Well, that isn't true. Nintendo managed to get around licensing fees since transitioning to optical media by disabling movie and music playback. It never believed in optical media until technology advanced enough to allow it to not be awful. And Nintendo still talks about the advantages of ROM cartridges. Nintendo didn't stick with cartridges for any one single reason. The reasons were
collectively all the things that have already been discussed.
Nintendo might have gotten away with it if it gave a damn about third parties at all. It never has outside of token attempts there and there, even in the 8-bit and 16-bit days some people look so fondly on. The article isn't available anymore besides snippets here and there, but Emily Roger's "The Sexual History Between Nintendo and Electronic Arts" illustrated this pretty well. It wasn't until Dan Adelman tried to change the culture within Nintendo when it came to indie developers that any headway was made, and he ended up leaving Nintendo about a year and a half ago.
As a company that was homegrown and family owned for decades, it's obvious why Nintendo operates in a bubble. Shigeru Miyamoto created Mario and Donkey Kong because Nintendo couldn't get the rights to Popeye. Then, Universal sued Nintendo for copyright infringement because it cornered the giant gorilla market or something. Next, Sony reached out with a "partnership" that had extremely one-sided terms. Negative dealings with other companies happens enough times and you start getting xenophobic. That doesn't make it right, but it's easy to see where the attitude comes from.
Nintendo seemed to soften its stance on many things once Hiroshi Yamauchi stepped down, but it never lost its desire to remain self-sufficient and independent. That's a different kind of problem though. Sony and Microsoft are overly reliant on third party software. That has gotten so bad that Phil Spencer said in August that Microsoft plans to focus more on first party exclusives. Nintendo's problem seems to be that it thinks it can't do its own thing while also opening the doors and giving back a little.
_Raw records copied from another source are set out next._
Relaxed structures from a DFT study of As on N's site at the threading mixed (a+c) dislocation in GaN (P63mc)

They can include metastable forms and reference structures, such as a clean host or a free molecule. Learned potentials proposed many of the starting structures, and made any amorphous part.

The defect in the dipole's cell (AsGa336N335), relaxed in r2SCAN:
672
Lattice="19.2073 -19.3712 2.4399 18.9034 19.3712 -3.2153 0 0 10.3674" pbc="T T T"
N 21.718 9.212 -1.764
N 16.981 11.992 -1.833
N 23.355 11.989 -1.777
N 20.195 11.979 -1.731
N 15.633 14.845 -1.687
Ga 13.693 10.132 -1.56
N 18.819 14.763 -1.599
N 21.973 14.758 -1.606
Ga 28.041 7.444 -1.504
Ga 26.455 10.158 -1.364
N 20.677 17.541 -1.392
N 17.517 17.588 -1.379
Ga 16.905 10.114 -1.258
Ga 15.376 12.948 -1.268
Ga 24.914 7.421 -1.198
Ga 23.309 10.154 -1.167
Ga 24.954 12.912 -1.17
Ga 26.616 4.714 -1.129
Ga 18.549 7.349 -1.134
Ga 21.758 7.386 -1.08
Ga 20.127 10.128 -1.131
Ga 18.607 12.895 -1.089
Ga 21.799 12.903 -1.064
Ga 20.327 4.615 -0.915
Ga 23.501 4.651 -0.942
Ga 17.273 15.712 -0.927
Ga 20.428 15.677 -0.893
Ga 28.584 2.082 -0.8
Ga 25.43 1.928 -0.71
Ga 19.139 18.466 -0.667
Ga 35.384 1.025 -0.583
Ga 32.208 1.263 -0.589
Ga 19.125 1.827 -0.632
Ga 22.279 1.871 -0.645
Ga 30.311 -0.531 -0.494
Ga 24.169 -0.879 -0.352
Ga 27.282 -0.759 -0.379
N 32.564 4.782 -0.363
N 7.086 4.638 -0.279
Ga 12.85 0.54 -0.126
Ga 34.171 3.793 -0.096
N 10.359 4.574 -0.113
N 8.856 7.384 -0.074
Ga 9.892 0.842 0.037
Ga 29.152 -3.386 0.109
Ga 3.595 0.925 0.073
Ga 6.75 0.914 0.052
N 10.512 10.186 0.069
N 12.118 7.317 0.214
Ga 16.772 -3.799 0.309
Ga 5.453 3.697 0.271
Ga 8.661 3.664 0.334
N 29.553 4.794 0.271
N 13.724 4.405 0.406
Ga 7.205 6.464 0.449
N 27.979 7.467 0.436
N 13.738 10.146 0.417
Ga 11.931 3.574 0.559
Ga 10.426 6.41 0.635
N 15.333 7.275 0.594
N 26.409 10.18 0.58
Ga 31.269 -6.436 0.725
N 12.199 -4.777 0.726
Ga 31.187 4.074 0.726
N 24.891 7.416 0.748
N 16.926 10.12 0.71
N 15.405 12.966 0.702
Ga 15.387 -6.59 0.83
N 26.589 4.689 0.813
N 18.566 7.331 0.829
N 20.124 10.134 0.826
N 23.284 10.165 0.783
N 24.906 12.945 0.778
N 10.643 -7.443 0.888
N 17.122 4.505 0.925
Ga 29.605 6.6 0.888
N 21.759 7.375 0.874
Ga 12.077 9.197 0.855
N 18.597 12.918 0.872
N 21.769 12.929 0.889
N 20.353 4.584 1.045
N 23.512 4.626 1.009
Ga 13.674 6.286 1.018
N 17.212 15.741 1.03
Ga 13.838 -9.274 1.074
N 33.59 -1.563 1.098
Ga 28.02 9.269 1.066
Ga 13.745 11.996 1.079
N 20.376 15.712 1.059
N 7.559 -7.393 1.245
Ga 13.839 -4.063 1.185
N 25.466 1.887 1.248
N 28.636 2.007 1.15
Ga 15.289 9.158 1.199
Ga 12.274 -6.588 1.336
N 9.236 -4.671 1.274
N 32.24 1.345 1.349
N 16 1.642 1.346
N 19.151 1.784 1.326
N 22.31 1.839 1.312
Ga 26.501 6.53 1.316
Ga 24.884 9.245 1.349
N 19.085 18.504 1.287
Ga 33.36 -3.433 1.382
N 30.296 -0.533 1.431
N 35.396 1.074 1.374
Ga 28.191 3.835 1.405
Ga 16.954 6.396 1.407
Ga 18.519 9.196 1.418
Ga 16.962 11.973 1.388
Ga 10.692 -9.245 1.504
N 6.187 -4.612 1.511
Ga 23.369 6.48 1.521
Ga 21.724 9.222 1.466
Ga 20.18 11.972 1.496
Ga 23.356 11.988 1.458
Ga 15.559 14.796 1.482
N 11.207 -1.988 1.566
N 21.047 -0.96 1.643
N 24.195 -0.915 1.601
N 27.312 -0.813 1.569
Ga 15.591 3.515 1.578
Ga 20.189 6.45 1.552
Ga 18.77 14.745 1.613
Ga 21.945 14.745 1.624
N 8.076 -1.851 1.694
N 14.755 -1.364 1.699
N 17.881 -1.053 1.712
Ga 18.8 3.654 1.74
Ga 25.125 3.741 1.676
Ga 9.17 -6.508 1.787
N 4.927 -1.831 1.781
Ga 35.226 -0.798 1.814
N 12.829 0.569 1.802
Ga 21.986 3.701 1.763
N 34.143 3.874 1.837
Ga 20.643 17.52 1.835
Ga 17.479 17.551 1.848
Ga 10.837 -3.825 1.854
N 22.963 -3.707 1.909
N 26.113 -3.667 1.915
Ga 32.12 -0.577 1.912
N 19.834 -3.747 2.001
N 29.216 -3.473 2.015
N 3.616 0.947 2.028
N 6.773 0.941 2.005
N 9.906 0.883 1.988
Ga 23.944 0.957 2.025
Ga 27.124 1.056 1.971
Ga 30.348 1.457 2.024
N 23.08 -14.723 2.131
N 24.782 -6.465 2.133
Ga 7.787 -3.709 2.147
Ga 17.655 0.834 2.096
Ga 20.785 0.914 2.065
N 19.916 -14.71 2.206
N 24.824 -11.974 2.244
N 23.254 -9.231 2.244
N 21.597 -6.49 2.167
N 16.749 -3.882 2.244
Ga 14.649 0.579 2.245
Ga 33.856 2.022 2.154
N 5.475 3.719 2.228
N 21.629 -11.98 2.269
N 26.471 -9.209 2.293
N 28.025 -6.407 2.262
Ga 4.669 -3.69 2.278
Ga 25.833 -1.783 2.327
Ga 28.981 -1.631 2.314
N 8.691 3.699 2.297
N 16.788 -14.652 2.403
N 18.471 -11.968 2.438
N 20.081 -9.25 2.352
N 18.455 -6.54 2.361
Ga 19.527 -1.882 2.424
Ga 22.676 -1.836 2.355
Ga 12.879 -1.402 2.406
Ga 9.719 -1.002 2.392
N 7.222 6.477 2.408
Ga 16.377 -2.036 2.526
Ga 3.386 -0.917 2.517
Ga 6.545 -0.928 2.466
N 11.966 3.599 2.518
N 31.065 3.761 2.541
Ga 19.642 -18.434 2.559
N 16.927 -9.259 2.618
Ga 24.584 -4.588 2.622
N 10.461 6.427 2.601
Ga 21.489 -15.676 2.74
N 31.375 -6.37 2.711
Ga 21.443 -4.625 2.665
Ga 27.8 -4.491 2.699
Ga 11.568 1.702 2.717
Ga 8.397 1.819 2.732
Ga 5.23 1.852 2.726
N 15.33 -11.938 2.76
Ga 23.21 -7.377 2.818
N 15.328 -6.561 2.768
Ga 18.361 -4.687 2.846
Ga 2.071 1.855 2.758
N 29.542 6.536 2.826
N 12.112 9.193 2.829
Ga 18.354 -15.654 2.861
Ga 20.063 -12.912 2.949
Ga 23.221 -12.907 2.853
Ga 21.685 -10.154 2.931
Ga 24.86 -10.13 2.895
Ga 20.068 -7.414 2.938
Ga 26.412 -7.334 2.855
Ga 7.101 4.608 2.944
Ga 32.67 4.686 2.885
Ga 28.067 -10.125 3.014
N 13.78 -9.243 3.014
N 13.718 -3.776 3.001
N 13.735 6.298 2.996
N 27.97 9.238 3.006
N 13.735 12.056 3.043
Ga 18.542 -10.163 3.118
Ga 29.641 -7.291 3.096
Ga 10.363 4.531 3.101
Ga 8.836 7.361 3.143
Ga 16.936 -12.882 3.189
N 12.199 -11.898 3.206
Ga 16.955 -7.443 3.23
N 15.312 9.171 3.171
N 12.21 -6.529 3.275
Ga 15.305 -4.724 3.324
N 33.219 -3.537 3.323
N 28.094 3.738 3.345
N 26.446 6.484 3.259
N 24.856 9.228 3.295
Ga 10.452 10.148 3.282
N 10.634 -9.21 3.444
N 16.978 6.382 3.373
Ga 12.077 7.295 3.424
N 18.53 9.197 3.38
N 21.717 9.212 3.419
N 16.972 12.001 3.356
N 23.354 11.99 3.407
N 15.604 14.849 3.449
Ga 15.406 -10.146 3.451
Ga 31.593 -4.586 3.489
N 15.534 3.523 3.518
Ga 29.695 4.741 3.516
N 20.178 6.429 3.509
N 23.336 6.448 3.471
N 20.192 11.98 3.453
Ga 13.826 -12.804 3.605
N 25.062 3.684 3.622
Ga 13.756 4.419 3.641
Ga 13.678 10.158 3.638
N 18.812 14.763 3.572
N 21.97 14.758 3.575
Ga 13.833 -7.449 3.671
N 9.108 -6.465 3.73
N 18.76 3.624 3.698
N 21.938 3.659 3.716
Ga 28.04 7.444 3.68
N 10.738 -3.738 3.789
N 35.156 -0.801 3.761
N 32.096 -0.587 3.848
Ga 15.296 7.289 3.806
Ga 26.455 10.158 3.819
N 20.672 17.542 3.79
N 17.505 17.589 3.809
Ga 12.262 -10.111 3.875
N 27.072 0.983 3.932
Ga 16.901 10.119 3.927
Ga 15.359 12.956 3.92
Ga 12.349 -4.731 3.973
N 17.608 0.792 4.045
N 20.735 0.865 4.018
N 23.887 0.903 3.981
N 30.29 1.335 3.967
Ga 18.548 7.351 4.05
Ga 24.914 7.42 3.986
Ga 23.308 10.154 4.016
Ga 24.953 12.912 4.013
Ga 10.709 -7.421 4.133
N 7.716 -3.658 4.091
N 33.848 2.087 4.103
Ga 17.078 4.557 4.138
Ga 26.617 4.712 4.056
Ga 21.758 7.386 4.104
Ga 20.126 10.129 4.053
Ga 18.605 12.895 4.098
Ga 21.799 12.903 4.12
N 4.61 -3.649 4.227
N 14.612 0.551 4.178
Ga 23.503 4.648 4.242
N 22.63 -1.888 4.309
N 25.793 -1.841 4.286
N 28.949 -1.746 4.281
Ga 33.503 -1.708 4.287
N 12.824 -1.324 4.34
Ga 20.328 4.615 4.269
Ga 17.298 15.714 4.279
Ga 20.431 15.677 4.289
N 19.478 -1.937 4.378
N 6.485 -0.88 4.421
N 9.658 -0.948 4.35
Ga 28.59 2.079 4.385
N 19.659 -18.408 4.515
Ga 7.585 -7.391 4.486
Ga 9.265 -4.695 4.519
N 16.375 -2.115 4.475
N 3.33 -0.876 4.47
Ga 22.284 1.87 4.539
Ga 25.442 1.916 4.475
Ga 19.138 18.469 4.521
N 21.395 -4.668 4.615
N 24.563 -4.629 4.579
Ga 35.361 0.995 4.591
Ga 32.206 1.252 4.59
Ga 15.978 1.718 4.568
Ga 19.127 1.827 4.552
N 21.503 -15.655 4.693
Ga 6.177 -4.626 4.748
N 27.782 -4.576 4.67
Ga 30.318 -0.535 4.698
N 11.505 1.789 4.674
N 2.02 1.894 4.71
N 5.186 1.892 4.679
N 8.357 1.868 4.688
N 18.355 -15.623 4.809
N 23.226 -12.893 4.807
N 23.183 -7.396 4.772
N 26.398 -7.363 4.818
N 18.284 -4.745 4.789
Ga 11.154 -2.074 4.8
Ga 24.184 -0.884 4.829
Ga 27.321 -0.804 4.805
N 32.569 4.781 4.821
N 20.053 -12.897 4.897
N 21.666 -10.154 4.88
N 24.858 -10.133 4.851
N 20.02 -7.435 4.884
Ga 8.044 -1.883 4.921
Ga 14.727 -1.282 4.938
Ga 17.864 -0.992 4.935
Ga 21.03 -0.921 4.87
N 7.083 4.635 4.905
N 28.077 -10.142 4.978
Ga 4.896 -1.852 5.01
N 16.906 -12.859 5.13
N 18.505 -10.164 5.062
N 29.635 -7.364 5.05
Ga 22.954 -3.675 5.138
Ga 26.123 -3.632 5.138
Ga 12.85 0.54 5.057
Ga 34.171 3.785 5.086
N 10.359 4.574 5.071
N 8.851 7.377 5.109
N 16.885 -7.475 5.172
Ga 19.827 -3.708 5.235
Ga 29.342 -3.563 5.231
Ga 9.891 0.842 5.221
Ga 6.748 0.914 5.235
Ga 18.128 -17.48 5.278
N 15.186 -4.816 5.26
N 31.062 -4.526 5.273
Ga 3.59 0.924 5.257
N 10.494 10.165 5.254
Ga 23.112 -14.75 5.361
Ga 19.964 -14.746 5.442
N 15.349 -10.163 5.392
Ga 21.595 -6.464 5.399
Ga 24.762 -6.438 5.357
N 12.118 7.321 5.398
N 13.759 -12.844 5.544
Ga 21.656 -11.99 5.504
Ga 24.83 -11.983 5.471
Ga 23.257 -9.22 5.474
Ga 26.449 -9.205 5.514
Ga 27.969 -6.396 5.475
Ga 16.773 -3.798 5.492
Ga 5.45 3.695 5.455
Ga 8.66 3.664 5.518
N 29.551 4.794 5.454
Ga 16.86 -14.703 5.643
Ga 20.106 -9.24 5.589
N 13.758 -7.485 5.611
Ga 18.477 -6.512 5.602
N 13.724 4.408 5.59
Ga 7.201 6.46 5.633
N 27.979 7.466 5.619
N 13.716 10.196 5.608
Ga 18.522 -11.986 5.677
Ga 11.931 3.575 5.743
N 12.199 -10.141 5.813
Ga 31.202 -6.421 5.809
Ga 10.426 6.41 5.818
N 15.327 7.289 5.778
N 26.409 10.18 5.763
Ga 16.975 -9.269 5.86
N 12.199 -4.777 5.91
Ga 31.188 4.08 5.905
N 24.891 7.415 5.932
N 16.922 10.128 5.892
N 15.39 12.996 5.888
Ga 15.396 -11.974 6.002
Ga 15.387 -6.589 6.013
N 26.591 4.687 5.997
N 18.564 7.334 6.012
Ga 12.076 9.203 6.038
N 20.123 10.131 6.009
N 23.285 10.163 5.966
N 24.908 12.944 5.962
N 10.643 -7.443 6.072
N 17.12 4.509 6.108
Ga 29.604 6.6 6.072
N 21.759 7.374 6.057
N 18.599 12.916 6.056
N 21.771 12.927 6.073
N 33.553 -1.559 6.231
N 20.353 4.584 6.228
N 23.514 4.624 6.193
Ga 13.673 6.29 6.201
Ga 28.02 9.269 6.249
N 17.294 15.739 6.227
N 20.406 15.713 6.241
Ga 13.838 -9.273 6.258
N 28.643 2.003 6.337
Ga 13.682 12.093 6.254
Ga 12.268 -11.937 6.45
N 7.558 -7.393 6.428
Ga 13.839 -4.063 6.368
N 25.473 1.881 6.432
Ga 15.276 9.182 6.377
Ga 12.274 -6.588 6.52
N 9.236 -4.671 6.458
N 35.39 1.076 6.546
N 32.242 1.339 6.531
N 16 1.643 6.529
N 19.152 1.785 6.51
N 22.312 1.838 6.495
Ga 26.502 6.529 6.499
Ga 24.884 9.244 6.532
N 19.107 18.512 6.471
N 30.309 -0.547 6.625
Ga 28.192 3.833 6.589
Ga 16.95 6.403 6.589
Ga 18.515 9.199 6.602
Ga 16.949 11.982 6.566
Ga 23.358 11.985 6.641
Ga 10.691 -9.245 6.687
N 6.186 -4.612 6.694
N 11.207 -1.988 6.749
Ga 20.188 6.451 6.735
Ga 23.37 6.479 6.705
Ga 21.724 9.221 6.65
Ga 20.181 11.968 6.679
Ga 15.62 14.816 6.718
Ga 33.584 -3.362 6.753
N 21.05 -0.96 6.826
N 24.202 -0.917 6.783
N 27.325 -0.838 6.751
Ga 15.592 3.516 6.762
Ga 18.814 14.74 6.81
Ga 21.962 14.743 6.809
N 8.075 -1.851 6.877
N 14.756 -1.363 6.883
N 17.883 -1.053 6.896
Ga 18.8 3.656 6.923
Ga 21.987 3.701 6.946
Ga 25.127 3.738 6.858
Ga 9.17 -6.508 6.971
Ga 10.837 -3.825 7.038
N 4.925 -1.831 6.964
Ga 35.22 -0.786 7.002
N 12.83 0.569 6.986
N 34.143 3.873 7.02
Ga 20.656 17.521 7.02
Ga 17.5 17.559 7.027
N 22.974 -3.706 7.092
N 26.142 -3.664 7.098
Ga 32.123 -0.573 7.121
Ga 27.131 1.048 7.148
N 18.072 -17.445 7.229
N 19.839 -3.747 7.185
N 29.317 -3.547 7.202
N 3.615 0.947 7.211
N 6.772 0.941 7.189
N 9.905 0.883 7.171
Ga 20.786 0.915 7.248
Ga 23.946 0.957 7.209
Ga 30.359 1.477 7.216
N 23.077 -14.725 7.315
N 24.781 -6.464 7.316
Ga 7.787 -3.709 7.33
Ga 17.656 0.834 7.279
Ga 33.856 2.022 7.341
N 19.91 -14.716 7.39
N 24.822 -11.976 7.428
N 23.253 -9.231 7.427
N 21.597 -6.489 7.351
N 28.01 -6.417 7.444
N 16.751 -3.881 7.428
Ga 14.65 0.58 7.429
N 5.475 3.719 7.412
N 21.627 -11.982 7.453
N 20.08 -9.25 7.535
N 26.466 -9.213 7.477
N 18.456 -6.54 7.545
Ga 4.669 -3.69 7.461
Ga 22.679 -1.835 7.538
Ga 25.831 -1.78 7.517
Ga 28.986 -1.631 7.471
N 8.691 3.699 7.48
N 16.785 -14.657 7.586
N 18.47 -11.97 7.621
Ga 19.529 -1.881 7.607
Ga 12.88 -1.401 7.589
Ga 9.718 -1.002 7.575
Ga 6.545 -0.928 7.65
N 7.223 6.479 7.592
Ga 19.634 -18.44 7.743
Ga 16.378 -2.035 7.709
Ga 3.385 -0.917 7.701
N 11.966 3.598 7.701
N 31.064 3.756 7.719
N 16.927 -9.259 7.802
N 31.254 -6.375 7.758
Ga 21.448 -4.625 7.848
Ga 24.592 -4.588 7.802
N 10.461 6.426 7.784
Ga 21.485 -15.679 7.924
N 15.331 -11.938 7.944
Ga 27.766 -4.517 7.879
Ga 30.919 -4.449 7.944
Ga 11.568 1.702 7.9
Ga 8.396 1.819 7.916
Ga 2.07 1.856 7.942
Ga 5.23 1.853 7.909
Ga 18.347 -15.665 8.043
Ga 23.218 -12.909 8.037
Ga 23.209 -7.377 8.003
Ga 26.402 -7.342 8.045
N 15.329 -6.561 7.951
Ga 18.364 -4.686 8.029
N 29.543 6.535 8.01
N 12.115 9.185 8.011
Ga 20.061 -12.915 8.133
Ga 21.684 -10.155 8.114
Ga 24.855 -10.133 8.079
Ga 20.069 -7.413 8.122
Ga 7.102 4.609 8.128
Ga 32.669 4.683 8.069
Ga 28.057 -10.138 8.201
N 13.781 -9.243 8.197
N 13.719 -3.776 8.184
N 13.736 6.295 8.18
N 27.971 9.238 8.19
N 13.753 12.02 8.235
Ga 18.542 -10.164 8.302
Ga 29.622 -7.326 8.278
Ga 10.362 4.53 8.284
Ga 8.838 7.364 8.328
N 15.325 9.157 8.349
Ga 16.936 -12.885 8.373
N 12.2 -11.899 8.39
Ga 16.955 -7.443 8.414
N 26.446 6.485 8.443
N 12.211 -6.529 8.459
Ga 15.306 -4.723 8.507
N 28.095 3.742 8.527
N 24.856 9.228 8.478
Ga 10.461 10.153 8.468
Ga 15.407 -10.146 8.635
N 10.635 -9.211 8.628
N 33.545 -3.332 8.564
N 16.982 6.377 8.555
Ga 12.077 7.29 8.607
N 18.534 9.194 8.563
N 15.535 3.522 8.702
Ga 29.696 4.741 8.7
N 20.179 6.428 8.692
N 23.336 6.449 8.654
Ga 13.828 -12.804 8.789
N 25.059 3.69 8.803
Ga 13.755 4.416 8.824
Ga 13.834 -7.449 8.855
N 9.109 -6.466 8.913
N 35.211 -0.734 8.946
N 18.76 3.623 8.881
N 21.937 3.66 8.899
N 10.74 -3.739 8.972
Ga 15.3 7.282 8.987
Ga 12.263 -10.112 9.058
N 32.116 -0.573 9.054
N 27.053 1.006 9.105
Ga 12.351 -4.731 9.157
N 17.607 0.792 9.228
N 20.731 0.865 9.2
N 23.88 0.906 9.164
N 30.289 1.344 9.151
Ga 10.71 -7.422 9.316
N 7.721 -3.658 9.275
N 33.854 2.098 9.291
Ga 17.079 4.555 9.322
N 4.621 -3.649 9.41
N 28.884 -1.672 9.413
N 14.612 0.551 9.361
N 22.621 -1.888 9.492
N 25.774 -1.833 9.47
Ga 33.578 -1.645 9.499
N 12.824 -1.324 9.524
N 9.659 -0.948 9.534
N 19.474 -1.937 9.561
N 6.489 -0.88 9.604
N 19.656 -18.407 9.698
Ga 7.586 -7.392 9.67
Ga 9.268 -4.696 9.703
N 16.374 -2.116 9.659
N 3.339 -0.874 9.653
N 21.389 -4.67 9.798
N 24.545 -4.631 9.756
N 27.746 -4.558 9.829
Ga 15.977 1.718 9.752
N 21.502 -15.655 9.876
Ga 6.183 -4.627 9.932
N 11.505 1.789 9.858
N 2.028 1.898 9.894
N 5.189 1.894 9.863
N 8.358 1.868 9.871
N 18.353 -15.623 9.99
N 23.227 -12.892 9.991
N 24.861 -10.13 10.036
N 23.186 -7.396 9.956
N 26.412 -7.354 10.007
N 18.282 -4.746 9.972
Ga 11.155 -2.075 9.984
N 20.052 -12.897 10.081
N 21.667 -10.154 10.064
N 20.02 -7.436 10.068
Ga 8.046 -1.884 10.105
Ga 14.727 -1.283 10.121
Ga 17.862 -0.992 10.119
Ga 21.024 -0.921 10.054
N 18.505 -10.164 10.245
N 28.082 -10.138 10.164
Ga 4.902 -1.852 10.194
N 16.905 -12.86 10.313
N 29.673 -7.347 10.257
As 31.39 -4.178 10.297
Ga 22.943 -3.675 10.323
Ga 26.086 -3.627 10.332
N 16.884 -7.476 10.356
N 15.185 -4.817 10.444
Ga 19.823 -3.709 10.419
Ga 18.126 -17.479 10.461
Ga 23.112 -14.749 10.545
Ga 24.765 -6.436 10.543
Ga 19.963 -14.746 10.625
N 15.349 -10.164 10.575
Ga 21.596 -6.464 10.583
N 13.759 -12.846 10.728
Ga 21.657 -11.99 10.687
Ga 24.831 -11.981 10.655
Ga 23.258 -9.219 10.658
Ga 26.454 -9.199 10.7
Ga 27.99 -6.375 10.667
Ga 16.86 -14.703 10.828
Ga 20.106 -9.241 10.773
N 13.758 -7.485 10.794
Ga 18.477 -6.512 10.786
Ga 18.522 -11.986 10.861
N 12.199 -10.142 10.997
Ga 16.975 -9.27 11.044
Ga 15.396 -11.975 11.186
Ga 12.269 -11.937 11.634
N 18.09 -17.425 12.412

However, Nintendo has done a better job in recent years, not a good job but a better one. It's licensing out its IPs, making partnerships, and reaching out in unprecedented ways. It's a start, but Nintendo has to get on that. That's my hope for NX. Nintendo doesn't have to stop the good parts of what makes the company what it is to rid itself of the bad parts. Sony is buying exclusives like there's no tomorrow while Nintendo is practically asking not to be bothered. Can it find a middle ground maybe?